For semi-supervised methods, we select the ω parameter with 3-fold internal cross-validation on the training set. We select the best value from the set {0, 0.25, 0.5, 0.75, 1}. We investigate the influence of the number of labeled examples L on the performance of the semi-supervised methods. We set L to the following numbers of available labeled examples: {25, 50, 100, 250, 500}. We evaluate the methods with a slightly modified 10-fold cross-validation corresponding to inductive evaluation setting. First, a dataset is divided into 10 folds. One fold is used as the test set. From the other 9 folds, L examples are randomly selected as labeled examples, and the rest are used as unlabeled examples. This process is repeated 10 times so that each fold is used once as the test set. On the two MTR datasets that have fewer than 500 examples (atp1d and oes97) experiments with L = 500 are not performed.

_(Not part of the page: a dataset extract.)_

formula	space group	theory	remark	total energy with respect to the C2 configuration with 38% unlike-atom pairs [meV atom⁻¹]
Hg3STe2	#1	MACE-MPA-0 (machine-learned potential)	doubtful: a label or description may not fit the structure that was computed	-1.940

To measure the predictive performance of the methods on STR and MTR datasets, we use the coefficient of determination ${\displaystyle R^2\left(y,\hat{y}\right)=1-\frac{{\sum }_i{\left(y_i-{\hat{y}}_i\right)}^2}{{\sum }_i{\left(y_i-\bar{y}\right)}^2},}$ where y is the vector of true target values, $\bar{y}$ is their mean, and $\hat{y}$ is the vector of predicted values. For MTR problems, we calculate the mean of R² scores per target. For BIN and MCC tasks, we use F1 score, macro averaged in the MCC case.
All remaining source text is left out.